By these stakes the best emerging gold companies are:
- Gleneagle Gold (GLN.ASX): They have a strategically located treatment plant in WA and a significant resource which can quickly be commissioned using their established gold treatment plant. Very quickly they can go from an explorer to a producer. They have alot of exploration upside. Currently 28c - target 70c.
- A1 Minerals (AAM.ASX): They have a very attractive gold project in WA close to the old Sons of Gwalia gold plant. They have high grade gold close to the surface. They have alot of exploration upside. They are promising because they might not need to purchase a treatment plant to get into production. Currently 26c - target 75c.

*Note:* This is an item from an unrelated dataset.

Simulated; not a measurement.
{"formula": "Cs2NaYCl6", "space_group": "Fm-3m", "property": "lattice thermal conductivity", "of": {"temperature_K": 300}, "method": {"name": "the phonons' Boltzmann equation with three-phonon, four-phonon and isotope scattering, and wave-like tunnelling between branches, on forces from r²SCAN+rVV10", "program": "The DFT code, phono3py 4.13 and FourPhonon 1.3, with our own scripts for the force constants", "known_error": "In our tests near 300 K, some in PBEsol, crystals that were too anharmonic for this method or had imaginary modes came out at 0.3 to 4 times the measured value."}, "notes": ["Wavevectors q are in the reciprocal axes of the conventional cell.", "The remaining notes are on the crystal's structure and ground state.", "The gap of a halide in r²SCAN+rVV10 is typically 25 to 35% too narrow, by our tests."], "caution": "Some of these results are doubtful; see the notes after them.", "values": {"conductivity_W_per_m_K": null}, "structure": {"cell": {"a": 10.64}, "sites": [["Cs", "8c", 0.25, 0.25, 0.25], ["Na", "4a", 0, 0, 0], ["Y", "4b", 0.5, 0.5, 0.5], ["Cl", "24e", 0.254, 0, 0]], "relaxed_in": "r²SCAN+rVV10", "starting_structure": "a measured one from the Crystallography Open Database"}, "ground_state": {"method": "r²SCAN+rVV10", "program": "dft", "energy_above_hull_meV_per_atom": 0, "magnetic_order": "none"}, "notes_on_the_results": {"notes": ["The conductivity isn't settled, since at 300 K the calculated widths of its phonons are on average 15.2% of their frequencies, counting none as over 100%, and we trust this perturbation theory only up to 8%. Without four-phonon scattering, whose calculated rates are unsure once they are so high, the mean width would be 7.8%. The fitted force constants give no imaginary phonon.", "The solution itself came to 0.47 W/(m K), as a mean over directions. That and the figures below may be far off, and count as no values. In our tests, crystals that were too anharmonic mostly came out at 0.4 to 0.9 times their measured conductivities, but CuI at 4 times. The force constants were fitted to the forces in 52 randomly displaced supercells, with Born charges found by perturbation theory with r²SCAN.", "The heat capacity is 1.32 MJ/(m³ K). In displacements as large as classical thermal motion's, the cubic forces are 26% of the harmonic ones. The strongest bonds set that figure, which says little of a loosely held atom. Over all the modes, most of which carry little heat, the phonons' widths are on average 15.2% of their frequencies, and would be 7.8% without four-phonon scattering. Four-phonon collisions make 36% of the scattering of those that carry the heat.", "Half of the heat is carried by phonons below 61 cm⁻¹, and nine tenths below 243, in a spectrum that reaches 314 and whose widest gap runs from 201 to 234. Half is carried by free paths of over 1.1 nm, in modes that hold 5.7% of the heat capacity. Half is carried by phonons that are faster than 1.6 km/s, and half by those that live longer than 0.61 ps. These medians follow whichever modes still carry the heat, so more scattering can raise them.", "By frequency, in steps of 50 cm⁻¹ from zero, the shares of the heat are 45, 12, 10, 21, 2 and 7%, with 2% above 300. By branch, counted from the lowest at each wavevector, the first 6 carry 15, 18, 5, 4, 1 and 1%, and the other 24 together 56%.", "These are the 8 modes with the largest shares of the heat on this mesh of 729 wavevectors, each with its number of equivalent wavevectors, its frequency, speed and lifetime, and their joint share: branch 2 at q = (1/9, 1/9, 1/9), ×8, 13 cm⁻¹, 2.1 km/s, 9.4 ps, 4.0%; branch 1 at q = (1/9, 1/9, 1/9), ×8, 13 cm⁻¹, 2.1 km/s, 9.4 ps, 4.0%; branch 3 at q = (1/9, 1/9, 1/9), ×8, 20 cm⁻¹, 3.2 km/s, 3.5 ps, 3.4%; branch 2 at q = (1/3, 1/9, 1/9), ×24, 23 cm⁻¹, 1.8 km/s, 4.0 ps, 2.7%; branch 1 at q = (1/3, 1/9, 1/9), ×24, 22 cm⁻¹, 1.7 km/s, 3.9 ps, 2.3%; branch 2 at q = (2/9, 2/9, 0), ×12, 22 cm⁻¹, 1.8 km/s, 5.9 ps, 2.2%; branch 1 at q = (2/9, 2/9, 0), ×12, 18 cm⁻¹, 1.7 km/s, 4.4 ps, 1.4%; branch 4 at q = (1/3, 1/9, 1/9), ×24, 37 cm⁻¹, 2.2 km/s, 1.4 ps, 1.4%. The modes nearest Γ also stand for the longer waves that the mesh misses, so their shares, and those of the lowest frequencies, depend on the mesh. The four-phonon rates are sampled at random, so the lifetime and share of a mode that is scattered mostly that way can be far off.", "It would be 62% higher without four-phonon scattering, 1% higher with one isotope of each element, and 1% lower by relaxation times, which treat every collision as resisting the flow. Tunnelling between modes gives 39% of it, or 0.18 W/(m K), which is left out of the shares of the heat above. Our own correction for the longest sound waves, which phono3py's mesh samples poorly, gives 5% of the conductivity. In grains of 100 nm, whose walls scatter every phonon, it is 0.46 W/(m K), or 98% as much. That includes 0.18 W/(m K) of tunnelling, which was calculated again with the walls' scattering added to the modes' widths. Of the heat in those grains, tunnelling aside, half is carried below 63 cm⁻¹ and nine tenths below 247, and the lowest three branches carry 36%. Tunnelling isn't calculated again for the mean values without four-phonon scattering and with one isotope of each element, but is held at 0.18 W/(m K).", "By the fitted force constants, the lowest optical mode at Γ is 23 cm⁻¹, with 100% of its kinetic energy on Cl; and the lowest mode of the waves that double the cell, at X, is 27 cm⁻¹, moving the atoms mostly across the wavevector, with 100% of its kinetic energy on Cl. Under 40 cm⁻¹ the fit can be off by tens of cm⁻¹, and can hide a weak instability. A mode can be low because its atoms are heavy, so these shares needn't show which atom is held most loosely.", "At 300 K its phonons are strongly damped. Heat then also shifts their frequencies, which is left out, and can change the value by a third or more.", "A separate calculation of its harmonic spectrum, by frozen waves, found no imaginary mode at its own wavevectors."]}, "run_times": {"this_property": ["Drawing of randomly displaced supercells: 1 s on 4 vCPUs (Intel Xeon).", "r²SCAN+rVV10 single point, 38 runs: from 13 s (30 atoms, 4 k-points) to 25 s (50 atoms, 2 k-points) on 4 vCPUs (AMD EPYC), summing to 12 min.", "r²SCAN+rVV10 single point, 18 runs: from 7 s (40 atoms, 4 k-points) to 15 s (50 atoms, 4 k-points) on 16 vCPUs (AMD EPYC), summing to 2.8 min.", "r²SCAN DFPT permittivity and Born charges with their ground state (10 atoms, 3×3×3 k-mesh, further k-points of its own for the field's response): 16 s on 4 vCPUs (AMD EPYC).", "phono3py and FourPhonon, phonon Boltzmann transport with three-phonon scattering and randomly sampled four-phonon processes, after a fit of force constants to given forces (10 atoms, 729 three-phonon q-points): 52 s on 16 vCPUs (AMD EPYC).", "Together these used 1.8 vCPU-hours."]}}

- Great Basin Gold (GBG.TSX): This Canadian-listed company is developing 2 exciting projects. The most attractive is a 1Moz resource on the Carlin Trend in Nevada, which is currently being developed by a JV partner. They have alot of exploration upside. I recommended them at 90c, now $2.30. Target? No longer follow this stock.
- Red 5 Ltd (RED.ASX): They have 1.7mil oz of resources and a relationship with Anglogold which will help to finance the project. They have alot of exploration upside. This company is under-performing because it contracted out mine services, as a result the project is behind schedule. The IRR was not great either. But alot of exploration upside. Will they need to hedge forward gold output? Risk?
These are the best gold stocks I can recommend. They stocks will multiple in value over the next year by about 300-500%.